Prison guard trial ends in surprise conviction

Published Jan 28, 2012 10:57 AM

On Jan. 19, 2010, prison guards in Les Cayes, a town on the southern coast of Haiti near the country’s most western point, carried out a massacre of over 20 prisoners. Though the government charged 13 guards with murder, attempted murder and other crimes, few expected justice to be done at the trial.

After the judge, Ézékiel Vaval, went to New York at the end of testimony, most Haitians thought the fix was in. The threats against the judge and the prosecutors had apparently worked, people thought: the guards would walk.

The guards were so confident that they even threatened a New York Times reporter covering the trial.

The list of historic massacres carried out against the workers and peasants of Haiti is long. For example, the big landlords that massacred hundreds of poor peasants protesting in Jean-Rabel in 1988 weren’t even identified, much less sanctioned. The authorities didn’t even count the corpses.

But when Judge Vaval returned to Les Cayes and issued his verdict on Jan. 19, the second anniversary of the massacre, he found seven of the 13 guards guilty and sentenced them from two to seven years in prison.What was even more surprising was that the verdict was primarily based on the testimony of prisoners who survived.

Hundreds of members of the community packed into the theater in downtown Les Cayes, where the trial was held. These people erupted into cheers over the verdict and jeers at those convicted. The 21 guards and cops who escaped before the trial started were convicted in absentia.

The defense lawyers announced that they intend to appeal.

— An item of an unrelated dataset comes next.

DFT results

| crystal | space group | case | method | computed direct band gap [eV] |
|---|---|---|---|---|
| Tl$_{2}$CdZnF$_{6}$ | P4/mmm | at 4 GPa | r²SCAN | 4.443 |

The result of the trial in Les Cayes shows that the thirst for justice among the Haitian people has not been quenched. But with a half a million families still living in ripped tents and squalid shacks because their homes were destroyed in the earthquake two years ago, with no public sanitation system in all of Haiti and with just a small percentage of Haitians having access to clean water, after billions of dollars were raised for Haiti, much, much more remains to be achieved.